Packer saved the literary aspirations for other aspects of the book, and those work less well. The Unwinding consciously mimics John Dos Passos’s USA Trilogy, the three novels he published between 1930 and 1936. Dos Passos interweaved the stories of his more proletarian subjects with biographies of some well-known Americans. Packer does the same here, mixing in short profiles of figures from Newt Gingrich to Elizabeth Warren to PayPal co-founder Peter Thiel, who comes across as an utter monster, with his desire to live to about age 180 (I’m not joking) and his contempt for people not motivated by money. Packer also borrows Dos Passos’s device of interposing, every 50 or 80 pages, selected newspaper and magazine headlines of momentous events of the era.

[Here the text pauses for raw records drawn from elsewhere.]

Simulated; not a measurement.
{"what": "The passage of one Ir atom through monolayer 1T-PtSe₂ with one Se vacancy in the upper face.", "series": ["Metals through monolayer 1T-PtSe₂ with one Se vacancy in the upper face (the metal changes)", "Ir through openings in monolayer 1T-PtSe₂ (the opening changes)", "Ir through sheets with one chalcogen vacancy in the upper face (the sheet changes)"], "method": "Plane-wave PAW DFT in our DFT code, with a smooth cutoff about 570 eV, Gaussian smearing of 0.01 eV, a dipole correction and a search for lower electronic states at each minimum and top. Structures, and every value that names no other method, are from r²SCAN+rVV10 on Γ alone, at its own lattice constant. The values of HSE06+rVV10, rev-vdW-DF2, RPBE are single points at those structures, and not their own minima or saddles. HSE06's rVV10 has our DFT code's own fitted damping. RPBE has no dispersion. Each value under energies includes the change that r²SCAN+rVV10 gave on a Γ-centred 3×3 k-mesh. The periodic cell is neutral, with one guest, and the sheet free-standing, with no substrate, metal film or field. Energies are static, with no zero-point or thermal terms, and with collinear spin and no spin–orbit coupling.", "search": "The learned potential PET-MAD-S 1.6 proposed the structures: it dropped the atom on up to ten spots of each face (or of one, where they're alike) and put it at 16 random places in the sheet, all within 2.7 Å of the defect's middle, and relaxed 12 ways through, of which 1 had its minima relaxed in DFT. The minima and tops given here were then relaxed in r²SCAN+rVV10, with every atom free and the cell fixed, the tops by a climbing elastic band. The atom was also dropped into the widest channel in r²SCAN+rVV10 itself. The path is the lowest over all those hops, which may be joined through copies by symmetry. Hops that looked far lower than the highest weren't climbed. No path was tried on which the atom stays behind in place of one of the sheet's, so a lower route may exist.", "lab_check": "The barriers are unchecked, as we found no measured one for a metal's passage through a known opening. Against related measurements, mostly on supported sheets or bulk crystals, r²SCAN+rVV10 missed two of our marks. Taking a top under the free atom's energy plus 0.3 eV as passable, it gave 4 of 5 reported outcomes (3 of them inferred with DFT's help), but not the only one that was blocked, Au at bilayer silica. For K on graphene it gave a binding 46% (0.46 eV) stronger, and a height just over 7% lower, than those on graphite, against marks of 25% and 7%. It met our marks on 6 bond lengths in graphene's holes (1.2% off on average; 4 are EXAFS fits of N-doped carbon powders) and on adatoms' sites and magnetism (5 of 6 right, but not Co's site).", "known_errors": "The search can miss a lower path or minimum. A second one, with other random starts and twice the effort, moved 5 of 58 random cases' barriers by over 0.1 eV: one down by 0.4 eV (53%), and four up by 8 to 14%. Another learned potential led DFT to a barrier over 0.1 eV lower in 2 of 27 (by 4 to 5%), and to such a deeper minimum in 1 of 28 (by 7% of its binding). Cells about twice as large moved 10 barriers by 0.05 eV on average (1.5% of their mean, but 45% of the smallest), and their binding energies by up to 7%, though the cases that depend most on the k-mesh weren't among them. In 4 cases VASP, on the same structures, differed by up to 0.02 eV in the barrier (at most 8%) and up to 0.13 eV in the binding energy (29% of that one).", "definitions": "A minimum counts if the guest has pulled none of the sheet's atoms from its place and lies within 3.5 Å of the defect's axis, or else only where no other was found. A landing is the lowest such one that an atom dropped from that side relaxed into, which can lie within the sheet, or at which the proposed paths stopped at over 1.8 Å from the middle on that side, if the way from there has the same top. A barrier is the path's top over that landing, so it leaves out the energy to get away again afterwards. The binding energy is the free atom's and the empty sheet's, less that of the deepest minimum that counts, which needn't lie on the path. A height is over the sheet's middle plane, as that lies about the atom. The solid metal is fcc Ir.", "doubts": ["Some of these results are doubtful; see the notes after them."], "empty_sheet": {"cell": "Pt16Se31", "unstrained_lattice_constant_A": 3.684, "faces_are_alike": false, "widest_straight_channel_radius_to_the_nuclei_A": 2.09, "cell_moment_muB": {"r²SCAN+rVV10": 0.0, "HSE06+rVV10": 0.0, "rev-vdW-DF2": 0.0, "RPBE": 0.0}, "highest_filled_and_lowest_empty_level_from_the_upper_vacuum_eV": {"r²SCAN+rVV10": [-5.75, -4.65], "HSE06+rVV10": [-5.93, -4.52]}, "about": "This is the lowest form that was found from starts near the plain cut. One whose atoms have hopped to other sites could be lower.", "largest_move_as_the_opening_relaxed_A": 0.09}, "free_atom_moment_muB": {"r²SCAN+rVV10": 3.0, "HSE06+rVV10": 3.0, "rev-vdW-DF2": 3.0, "RPBE": 3.0}, "outcome": "On the way from below the atom meets a trap, out of which it has to climb about 0.8 eV in r²SCAN+rVV10, more than the barrier from that side. In r²SCAN+rVV10 the cell's moment is 1 μB at the upper landing and 3 at the top, so the barrier assumes that the spin changes freely on the way.", "energies": {"barrier_from_above_eV": {"r²SCAN+rVV10": 3.31, "HSE06+rVV10": 3.47, "rev-vdW-DF2": 2.87, "RPBE": 2.56}, "barrier_from_below_eV": {"r²SCAN+rVV10": 0.48, "HSE06+rVV10": 0.58, "rev-vdW-DF2": 0.42, "RPBE": 0.47}, "binding_energy_eV": {"r²SCAN+rVV10": 5.72, "HSE06+rVV10": 5.59, "rev-vdW-DF2": 5.6, "RPBE": 4.43}, "top_over_the_free_atom_eV": {"r²SCAN+rVV10": -2.41, "HSE06+rVV10": -2.12, "rev-vdW-DF2": -2.73, "RPBE": -1.87}, "deepest_minimum_over_the_solid_metal_eV": {"r²SCAN+rVV10": 1.87}, "top_over_the_solid_metal_eV": {"r²SCAN+rVV10": 5.17}, "deepest_minimum_over_an_adatom_on_the_perfect_sheet_eV": {"r²SCAN+rVV10": -1.89, "HSE06+rVV10": -2.2, "rev-vdW-DF2": -1.47, "RPBE": -1.27}, "top_over_an_adatom_on_the_perfect_sheet_eV": {"r²SCAN+rVV10": 1.42, "HSE06+rVV10": 1.27, "rev-vdW-DF2": 1.4, "RPBE": 1.28}}, "agreement": {"barrier_from_above": "The 4 functionals span 0.91 eV (27% of r²SCAN+rVV10's value), and agree on the sign.", "binding_energy": "The 4 functionals span 1.29 eV (23% of r²SCAN+rVV10's value), and agree on the sign.", "top_over_the_free_atom": "The 4 functionals span 0.86 eV (36% of r²SCAN+rVV10's value), and agree on the sign."}, "rates": {"about": "log₁₀ of the passages a second of an atom at the upper landing, by Arrhenius's law with an assumed, and not calculated, attempt frequency of 10¹³ per second. It leaves out getting away on the far side, and the atom's leaving by easier ways.", "at_100_C": {"r²SCAN+rVV10": -31.7, "HSE06+rVV10": -33.9, "rev-vdW-DF2": -25.8, "RPBE": -21.6, "spread_in_decades": 12.3}, "at_400_C": {"r²SCAN+rVV10": -11.8, "HSE06+rVV10": -13.0, "rev-vdW-DF2": -8.5, "RPBE": -6.2, "spread_in_decades": 6.8}}, "landing_from_above": {"height_A": 1.3, "nearest_neighbours_A": {"Pt": [2.52, 2.52, 2.52]}, "guest_hirshfeld_moment_muB": 1.0, "guest_bader_charge_e": 0.13, "largest_move_of_a_sheet_atom_A": 0.06, "cell_moment_muB": {"r²SCAN+rVV10": 1.0, "HSE06+rVV10": 1.0, "rev-vdW-DF2": 1.0, "RPBE": 1.0}, "highest_filled_and_lowest_empty_level_from_the_upper_vacuum_eV": {"r²SCAN+rVV10": [-5.68, -4.79], "HSE06+rVV10": [-6.06, -4.22]}}, "landing_from_below": {"height_A": -2.84, "nearest_neighbours_A": {"Se": [2.43, 2.43, 2.44]}, "guest_hirshfeld_moment_muB": 1.07, "guest_bader_charge_e": 0.05, "largest_move_of_a_sheet_atom_A": 0.21, "cell_moment_muB": {"r²SCAN+rVV10": 3.0, "HSE06+rVV10": 3.0, "rev-vdW-DF2": 3.0, "RPBE": 3.0}, "about_the_moments": "On the finer k-mesh r²SCAN+rVV10 gives the cell 1.22 μB, so these moments, and the splitting of any levels, come partly from the coarser one.", "highest_filled_and_lowest_empty_level_from_the_upper_vacuum_eV": {"r²SCAN+rVV10": [-5.45, -4.83], "HSE06+rVV10": [-5.7, -4.66]}}, "top_of_the_path": {"height_A": -2.46, "nearest_neighbours_A": {"Se": [2.37, 2.38, 2.44], "Pt": [2.84]}, "guest_hirshfeld_moment_muB": 1.29, "guest_bader_charge_e": 0.06, "largest_move_of_a_sheet_atom_A": 0.45, "cell_moment_muB": {"r²SCAN+rVV10": 3.0, "HSE06+rVV10": 3.0, "rev-vdW-DF2": 3.0, "RPBE": 3.0}, "about_the_moments": "On the finer k-mesh r²SCAN+rVV10 gives the cell 1.0 μB, so these moments, and the splitting of any levels, come partly from the coarser one.", "highest_filled_and_lowest_empty_level_from_the_upper_vacuum_eV": {"r²SCAN+rVV10": [-5.34, -4.89], "HSE06+rVV10": [-5.59, -4.75]}, "energy_of_bending_the_sheet_alone_eV": 1.39}, "path": {"about": "From above to below, in r²SCAN+rVV10, without the finer mesh. Energies count from the landing from above, and the images' include the smearing's entropy.", "steps": [{"minimum_eV": 0.0, "height_A": 1.3, "nearest_neighbours_A": {"Pt": [2.52, 2.52, 2.52]}}, {"hop": "climbed", "top_eV": 2.02, "images_height_A": [1.3, -0.1, -0.56, -0.43, -0.0], "images_eV": [0.0, 2.02, 1.42, 1.57, 1.27], "images_cell_moment_muB": [1.0, 1.0, 1.0, 1.0, 1.0], "its_dips_relaxed": [{"minimum_eV": 1.4, "height_A": -0.59, "nearest_neighbours_A": {"Se": [2.38, 2.41, 2.6], "Pt": [2.45, 2.59, 2.67]}}]}, {"minimum_eV": 1.27, "height_A": -0.0, "nearest_neighbours_A": {"Se": [2.4, 2.41], "Pt": [2.48, 2.65, 2.65]}}, {"hop": "climbed", "top_eV": 3.05, "images_height_A": [-0.0, -0.6, -0.67, -1.15, -1.41, -1.87, -2.46, -2.84], "images_eV": [1.27, 1.49, 1.42, 1.71, 1.67, 2.06, 3.05, 2.73], "images_cell_moment_muB": [1.0, 1.0, 1.0, 1.0, 1.0, 1.0, 3.0, 3.0], "its_dips_relaxed": [{"minimum_eV": 1.4, "height_A": -0.59, "nearest_neighbours_A": {"Se": [2.38, 2.41, 2.6], "Pt": [2.44, 2.59, 2.67]}}]}, {"minimum_eV": 2.73, "height_A": -2.84, "nearest_neighbours_A": {"Se": [2.43, 2.43, 2.44]}}], "crosses_this_far_from_the_axis_A": 0.7}, "structures": {"about": "Cartesian positions in Å, from r²SCAN+rVV10, of the guest and of 24 of the sheet's atoms about its way.", "cell": [[14.737, 0.0, 0.0], [-7.368, 12.763, 0.0], [0.0, 0.0, 17.0]], "empty": ["Pt -1.81 1.04 -0.08", "Se -1.84 -1.06 -1.37", "Se -1.80 3.12 1.31", "Se -3.71 2.14 -1.32", "Pt 0.00 -2.09 -0.08", "Se 1.81 -3.12 1.31", "Se 0.00 -4.29 -1.31", "Pt 1.81 1.04 -0.08", "Se 3.61 0.00 1.31", "Se 1.84 -1.06 -1.37", "Pt 0.00 4.24 -0.02", "Se 1.80 3.13 1.31", "Se 0.00 2.12 -1.37", "Se -1.85 5.31 -1.32", "Pt 3.67 -2.12 -0.02", "Se 3.67 -4.26 -1.32", "Pt 5.50 1.06 0.03", "Se 5.52 -1.05 -1.32", "Pt 3.67 4.24 0.03", "Se 3.71 2.14 -1.32", "Se 1.85 5.31 -1.32", "Se -3.61 0.00 1.31", "Pt -3.67 -2.12 -0.02", "Se -1.81 -3.12 1.31"], "landing_from_above": ["Ir 0.00 0.00 1.25", "Pt -1.85 1.07 -0.08", "Se -1.85 -1.07 -1.38", "Se -1.81 3.14 1.31", "Se -3.75 2.16 -1.36", "Pt 0.00 -2.14 -0.08", "Se 1.81 -3.14 1.31", "Se 0.00 -4.33 -1.36", "Pt 1.85 1.07 -0.08", "Se 3.63 0.00 1.31", "Se 1.85 -1.07 -1.38", "Pt 0.00 4.25 -0.01", "Se 1.81 3.14 1.31", "Se 0.00 2.14 -1.38", "Se -1.85 5.32 -1.31", "Pt 3.68 -2.12 -0.01", "Se 3.68 -4.26 -1.31", "Pt 5.52 1.06 0.02", "Se 5.53 -1.06 -1.31", "Pt 3.68 4.25 0.02", "Se 3.75 2.16 -1.36", "Se 1.85 5.32 -1.31", "Se -3.63 0.00 1.31", "Pt -3.68 -2.12 -0.01", "Se -1.81 -3.14 1.31"], "landing_from_below": ["Ir 0.00 0.00 -2.95", "Pt -1.80 1.04 -0.11", "Se -1.70 -0.98 -1.52", "Se -1.80 3.11 1.29", "Se -3.72 2.15 -1.33", "Pt 0.00 -2.08 -0.12", "Se 1.79 -3.11 1.29", "Se 0.00 -4.30 -1.33", "Pt 1.80 1.04 -0.11", "Se 3.59 0.00 1.29", "Se 1.70 -0.98 -1.52", "Pt 0.00 4.26 0.01", "Se 1.80 3.11 1.29", "Se 0.00 1.96 -1.51", "Se -1.84 5.32 -1.30", "Pt 3.69 -2.13 0.01", "Se 3.69 -4.25 -1.30", "Pt 5.50 1.06 0.03", "Se 5.53 -1.07 -1.29", "Pt 3.67 4.23 0.03", "Se 3.72 2.15 -1.33", "Se 1.84 5.32 -1.30", "Se -3.59 0.00 1.29", "Pt -3.69 -2.13 0.01", "Se -1.80 -3.11 1.29"], "top_of_the_path": ["Ir 0.38 0.26 -2.66", "Pt -1.84 1.09 -0.16", "Se -1.53 -0.88 -1.66", "Se -1.82 3.11 1.32", "Se -3.77 2.17 -1.32", "Pt 0.03 -2.12 -0.16", "Se 1.78 -3.12 1.33", "Se 0.00 -4.34 -1.32", "Pt 1.80 1.00 -0.32", "Se 3.51 0.06 1.22", "Se 1.85 -1.27 -1.59", "Pt 0.01 4.25 0.04", "Se 1.80 3.00 1.20", "Se -0.25 2.29 -1.61", "Se -1.84 5.33 -1.26", "Pt 3.71 -2.12 0.08", "Se 3.70 -4.24 -1.25", "Pt 5.50 1.06 0.03", "Se 5.54 -1.09 -1.26", "Pt 3.67 4.22 0.02", "Se 3.77 2.17 -1.40", "Se 1.83 5.33 -1.28", "Se -3.56 0.00 1.28", "Pt -3.68 -2.13 0.04", "Se -1.77 -3.08 1.28"]}, "notes_on_the_results": {"doubts": ["The finer k-mesh moved r²SCAN+rVV10's barrier from 3.06 to 3.31 eV, so it probably depends on the cell's size too."]}, "run_times": ["relaxation with r²SCAN+rVV10 in our DFT code (3 atoms): 9 s on 8 vCPUs (AMD EPYC).", "starting structures, relaxed by the learned potential PET-MAD-S 1.6 (47 atoms): 26 s on 4 vCPUs (AMD EPYC).", "r²SCAN+rVV10 relaxations in our DFT code, with searches for lower electronic states, 23 runs (47 to 48 atoms): 102 to 658 s each on 16 vCPUs (AMD EPYC).", "a search for resting places and paths, by the learned potential PET-MAD-S 1.6 (48 atoms): 944 s on 8 vCPUs (AMD EPYC).", "r²SCAN+rVV10 climbing elastic band in our DFT code, with a search for lower electronic states at its top, 2 runs (48 atoms): 1,554 to 1,719 s each on 16 vCPUs (AMD EPYC).", "single points in our DFT code, with searches for lower electronic states, by r²SCAN+rVV10, rev-vdW-DF2, RPBE, 5 runs (1 to 48 atoms): 139 to 2,331 s each on 16 vCPUs (AMD EPYC).", "HSE06+rVV10 single point in our DFT code, started from r²SCAN+rVV10's, with searches for lower electronic states, 5 runs (1 to 48 atoms): 29 to 51 s each on one H200.", "single points in our DFT code, with searches for lower electronic states, by r²SCAN+rVV10 (47 atoms): 164 s on 16 vCPUs (AMD EPYC).", "r²SCAN+rVV10 relaxation of the solid metal in our DFT code (1 atoms): 9 s on 8 vCPUs (AMD EPYC)."]}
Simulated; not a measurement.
{"material": "PbHfO₃/Sr₀.₅Pb₀.₅SnO₃ on PbHfO₃(001)", "family": "junctions of perovskite oxides", "design": {"substrate": "PbHfO3", "face": "001", "first": "PbHfO3", "second": "Sr0.5Pb0.5SnO3"}, "junction": "PbHfO₃/Sr₀.₅Pb₀.₅SnO₃ on PbHfO₃(001)", "structure": "perovskite", "substrate": "PbHfO₃", "face": "(001)", "method": {"program": "dft", "version": "0.2.0 for most permittivities and relaxations of superlattices", "settings": "PAW at 520 eV. Each layer is relaxed in r²SCAN as a strained bulk crystal. Its band edges are those of a dielectric-dependent hybrid, which is PBE0 with its share of exact exchange set once to the inverse of the layer's electronic permittivity in r²SCAN. r²SCAN adds the shifts from a finer k-mesh and from spin–orbit coupling. The potentials at the atoms of an r²SCAN superlattice line up the two layers, whose middles are held while the interfaces relax, and the barriers are the mean of its two interfaces'."}, "check_against_measurements": {"summary": "The barrier for holes was compared with five measured junctions (Schafranek et al., 2011; Treske et al., 2015; Baniecki et al., 2017; Kim et al., 2019; Hoffmann et al., 2026), which are too few for a verdict. Two of the five are photoemission values that their authors think 0.3 and 0.4 eV too small, and two more junctions were left out since laboratories disagree. Its mean error was 0.58 eV in a value, more than the measured values' mean size of 0.34 eV, and 0.43 eV in a change between two junctions, which beats predicting no change (0.73 eV) only through one of the five. Two barriers calculated as 1.1 eV were measured as 0.16 and 0.30 eV, and one calculated as −0.54 eV as 0.15 eV. HSE06, which hadn't been chosen beforehand, did better on the same five, with 0.37 eV in a value and 0.16 eV in a change. The barrier for electrons did worse than predicting no change, with a mean error of 1.2 eV on six junctions, whose values were derived from valence offsets and gaps, or from tunnelling fits that their authors call underestimates (Kim et al., 2017 and 2019; Cho et al., 2021). Alloys and the gaps are unchecked.", "properties": {"barrier for holes": {"bar": "missed, with too few cases, an error in a change of 0.43 eV, against a bar of 0.35 and 0.73 for predicting no change, and an error in a value of 0.58 eV, against a bar of 0.17", "least_change_taken_as_resolved": "0.75 eV"}}, "failed": {"barrier for electrons": "an error in a change of 0.83 eV, against a bar of 0.13 and 0.27 for predicting no change"}}, "warnings": "An alloy is one small ordered cell, the interfaces are undoped, and the atoms don't vibrate. Whether a layer could be grown, or would relax its strain, separate or take another structure, is untested. Each bulk layer keeps a centre of inversion, so a ferroelectric is calculated unpolarised. The superlattice's free planes can polarise. In five junctions with a titanate, barring their moves in the plane changed the r²SCAN line-up by up to 0.05 eV. Relaxed in the DFT code's r²SCAN, eleven alloys' lattice constants lay from 0.1% below to 0.8% above the interpolated ones, so an alloy's strains can be out by that much. Two B cations in equal amounts are in rock-salt order, whose gap 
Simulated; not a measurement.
{"formula": "C20H20Br4O8", "space_group": "P-1", "property": "relaxed structure and formation energy", "method": {"name": "r²SCAN+rVV10", "program": "dft", "known_error": "On molecular and organic crystals with hydrogen in our tests, none with a Hubbard U, it put 14 formation energies 0.1 eV per atom below their measured enthalpies, and made volumes 5% too small, on average. Its competing phases and elements may have used any of our builds. Put on one zero, their energies agreed within 0.13 meV per atom in nine of ten, but about one magnetic run in fifty ended in another state."}, "notes": ["The hull is built from a list of measured and predicted phases of these elements, in the same method. Most of those were relaxed by a learned potential and then loosely by DFT, which in a few left the potential's cell as it was.", "The formation energy leaves out zero-point energy, which matters with so much hydrogen.", "The cohesive energy is relative to free atoms, and not to free molecules.", "An organic compound can lie far above the hull and still keep, since its bonds change only over high barriers.", "The groups are judged by their atoms' distances, and leave out bonds to metals.", "A label such as C1 counts that element's sites, in the structure's order.", "The formation energy is relative to graphite, H₂ molecules, O₂ molecules and solid Br₂.", "Our list of phases has no other structure of this formula, so none was compared."], "caution": "Some of these results are doubtful; see the notes after them.", "structure": {"cell": {"a": 6.841, "b": 7.637, "c": 11.868, "alpha": 100.77, "beta": 96.62, "gamma": 106.76}, "sites": [["C", "2i", 0.0179, 0.1215, 0.1969], ["C", "2i", 0.0993, 0.2595, 0.5086], ["C", "2i", 0.1055, 0.2261, 0.8871], ["C", "2i", 0.1494, 0.6361, 0.1601], ["C", "2i", 0.1441, 0.0452, 0.8824], ["C", "2i", 0.1681, 0.2725, 0.3935], ["C", "2i", 0.3165, 0.0243, 0.9432], ["C", "2i", 0.3522, 0.8445, 0.9232], ["C", "2i", 0.3702, 0.6914, 0.2185], ["C", "2i", 0.4737, 0.1787, 0.0249], ["H", "2i", 0.0645, 0.7552, 0.4967], ["H", "2i", 0.0433, 0.5562, 0.2076], ["H", "2i", 0.133, 0.5503, 0.0727], ["H", "2i", 0.1376, 0.1506, 0.545], ["H", "2i", 0.1629, 0.4024, 0.3697], ["H", "2i", 0.237, 0.7243, 0.8638], ["H", "2i", 0.3234, 0.2611, 0.3929], ["H", "2i", 0.4151, 0.5675, 0.224], ["H", "2i", 0.476, 0.7822, 0.1766], ["H", "2i", 0.4521, 0.315, 0.0428], ["O", "2i", 0.0195, 0.114, 0.3087], ["O", "2i", 0.0968, 0.8034, 0.1513], ["O", "2i", 0.1311, 0.2483, 0.1644], ["O", "2i", 0.2336, 0.3816, 0.9181], ["Br", "2i", 0.247, 0.4958, 0.6231], ["Br", "2i", 0.4131, 0.8353, 0.3799]], "relaxed_in": "r²SCAN+rVV10", "before_relaxation": {"source": "a measured one from the Crystallography Open Database", "space_group": "P-1", "cell": {"a": 6.988, "b": 7.755, "c": 12.177, "alpha": 102.3, "beta": 97.58, "gamma": 106.28}, "sites": [["C", "2i", 0.011, 0.125, 0.1983], ["C", "2i", 0.102, 0.263, 0.5075], ["C", "2i", 0.108, 0.222, 0.8891], ["C", "2i", 0.14, 0.645, 0.1614], ["C", "2i", 0.151, 0.043, 0.8822], ["C", "2i", 0.159, 0.276, 0.3933], ["C", "2i", 0.318, 0.024, 0.9435], ["C", "2i", 0.355, 0.845, 0.9217], ["C", "2i", 0.363, 0.705, 0.2177], ["C", "2i", 0.474, 0.179, 0.026], ["H", "2i", 0.0389, 0.7502, 0.4995], ["H", "2i", 0.0594, 0.5839, 0.2077], ["H", "2i", 0.1167, 0.5621, 0.0879], ["H", "2i", 0.129, 0.1608, 0.527], ["H", "2i", 0.1571, 0.3918, 0.3778], ["H", "2i", 0.2212, 0.7225, 0.8498], ["H", "2i", 0.2937, 0.2683, 0.3932], ["H", "2i", 0.4006, 0.5958, 0.2187], ["H", "2i", 0.4407, 0.7737, 0.1748], ["H", "2i", 0.4791, 0.3323, 0.0284], ["O", "2i", 0.012, 0.1215, 0.3084], ["O", "2i", 0.0901, 0.8079, 0.1504], ["O", "2i", 0.1253, 0.2507, 0.1694], ["O", "2i", 0.2366, 0.3751, 0.917], ["Br", "2i", 0.2614, 0.4917, 0.6225], ["Br", "2i", 0.409, 0.8536, 0.3732]]}}, "values": {"formation_energy_eV_per_atom": -0.309, "energy_above_hull_meV_per_atom": 264, "cohesive_energy_eV_per_atom": 4.72, "band_gap_eV": 1.67, "gap_is_direct": true, "least_direct_gap_eV": 1.67, "density_g_per_cm3": 2.05, "volume_Å3_per_atom": 11.03, "magnetic_order": "none", "covalent_groups_of_non_metals_per_formula_unit": {"C20H20Br4O8": 1}, "dimensions_of_bonding": 0, "is_polar": false, "nearest_neighbours_Å": {"C–H": 1.08, "C–O": 1.21, "C–C": 1.35, "C–Br": 1.96}, "neighbours": {"C1 and C3": "2 O at 1.21 to 1.35 Å and 1 C at 1.47 to 1.49 Å", "C2 and C9": "2 H at 1.08 to 1.09 Å (111° apart), 1 C at 1.49 to 1.51 Å and 1 Br at 1.96 to 1.97 Å (C–C–Br 109 to 111°)", "C4 and C6": "2 H at 1.09 Å (109° apart), 1 O at 1.44 to 1.45 Å and 1 C at 1.49 to 1.51 Å (O–C–C 105 to 109°)", "C5": "3 C (1 at 1.38, 1 at 1.47 and 1 at 1.49 Å)", "C7": "3 C (1 at 1.38, 1 at 1.44 and 1 at 1.45 Å)", "C8 and C10": "1 H at 1.08 Å and 2 C at 1.35 to 1.45 Å (C–C–C 121 to 122°)", "H1, H2, H3, H4, H5, H6, H7, H8, H9 and H10": "1 C at 1.08 to 1.09 Å", "O1 and O2": "2 C at 1.34 to 1.45 Å (115 to 116° apart)", "O3 and O4": "1 C at 1.21 Å", "Br1 and Br2": "1 C at 1.96 to 1.97 Å"}, "lowest_mixture_of_other_formulas": [{"formula": "(H3O)Br·2H2O", "space_group": "Cc", "share_of_atoms": 0.423, "formation_energy_eV_per_atom": -0.978, "structure_is_from": "the Materials Project"}, {"formula": "C", "share_of_atoms": 0.385}, {"formula": "(H3O)Br", "space_group": "R3m", "share_of_atoms": 0.192, "formation_energy_eV_per_atom": -0.827, "structure_is_from": "the Materials Project"}], "energy_above_that_mixture_meV_per_atom": 264}, "measured": ["Measured at 193 K: a = 6.988 Å, b = 7.755 Å, c = 12.177 Å, α = 102.30°, β = 97.58° and γ = 106.28° (Journal of the American Chemical Society, 2004; COD 4112264). The relaxed volume is 5.3% smaller. In the measured cell, the relaxed fractional coordinates put every atom but H within 0.19 Å of its measured place, and every H within 0.30 Å. A measured place of H is often rough, above all where it was found with X-rays, which hardly see H and put it too near the atom that it is bonded to."], "notes_on_the_results": {"notes": ["DFT reaches this structure both by itself and after a learned potential has taken the relaxation's first steps. No distortion of lower symmetry was looked for, except any that an order of spins or orbitals brings, so the crystal may be unstable against one.", "Its volume ends 5% smaller than in the measured structure from which it began. The calculation leaves out thermal and zero-point expansion.", "The strongest bonds, judged by their lengths, form separate C₂₀H₂₀O₈Br₄ groups, and the shortest contact between those is H–H at 2.20 Å. Between atoms other than H it is C–O at 2.94 Å.", "No moments survive from a start with parallel spins.", "The band gap is direct, at the zone-boundary point k = (0, 0.5, −0.5). Here k is in the reciprocal axes of the conventional cell.", "In our tests on crystals of molecules, so narrow a gap in r²SCAN+rVV10 was typically 25 to 40% narrower than HSE06's, which may itself be too narrow."]}, "run_times": {"relaxation_and_ground_state": ["The learned potential PET-MAD, first guess at the structure, which DFT may not use (52 atoms): 35 s on 4 vCPUs (AMD EPYC).", "r²SCAN+rVV10 single point, 2 runs (52 atoms, 18 k-points, spin-polarised): 9 to 11 s each on 16 vCPUs (AMD EPYC).", "r²SCAN+rVV10 relaxation, 5 runs (52 atoms): from 15 s (18 k-points, 12 steps) to 55 s (18 k-points, 14 steps) on 16 vCPUs, summing to 2.4 min.", "r²SCAN+rVV10 single point with band energies, 2 runs (52 atoms, 18 k-points): 12 s (bands at 15 k-points) and 29 s (bands at 81 k-points) on 16 vCPUs (Intel Xeon).", "Together these used 56 vCPU-minutes."]}}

These elements don’t add that much to The Unwinding. Packer’s intention with these portraits is uncertain. It can’t help but feel as if there is a kind of randomness to his selection of characters, and he makes less effort than he might have in the writing to justify why he chose this person and not that one. Dos Passos’s technique was original in his time but is less so in ours.

There’s another difference, which is perhaps more instructive. In the 1930s, Dos Passos wasn’t yet the right-winger he became in the 1950s, but he was becoming a curmudgeonly ex-leftist with a broad libertarian streak who opposed big business and big government. Packer has more heart than that. In this sense he may have limited himself a bit by hewing quite so closely to a template that slightly disserves what I take to be his goal in writing this book. That goal is to tell us that our civic culture has been ravaged from the top down, and the ravaging has ensnared millions of imperfect but hard-working people. The Unwinding communicates that with passion and authority. I hope the people who need to read this book do so.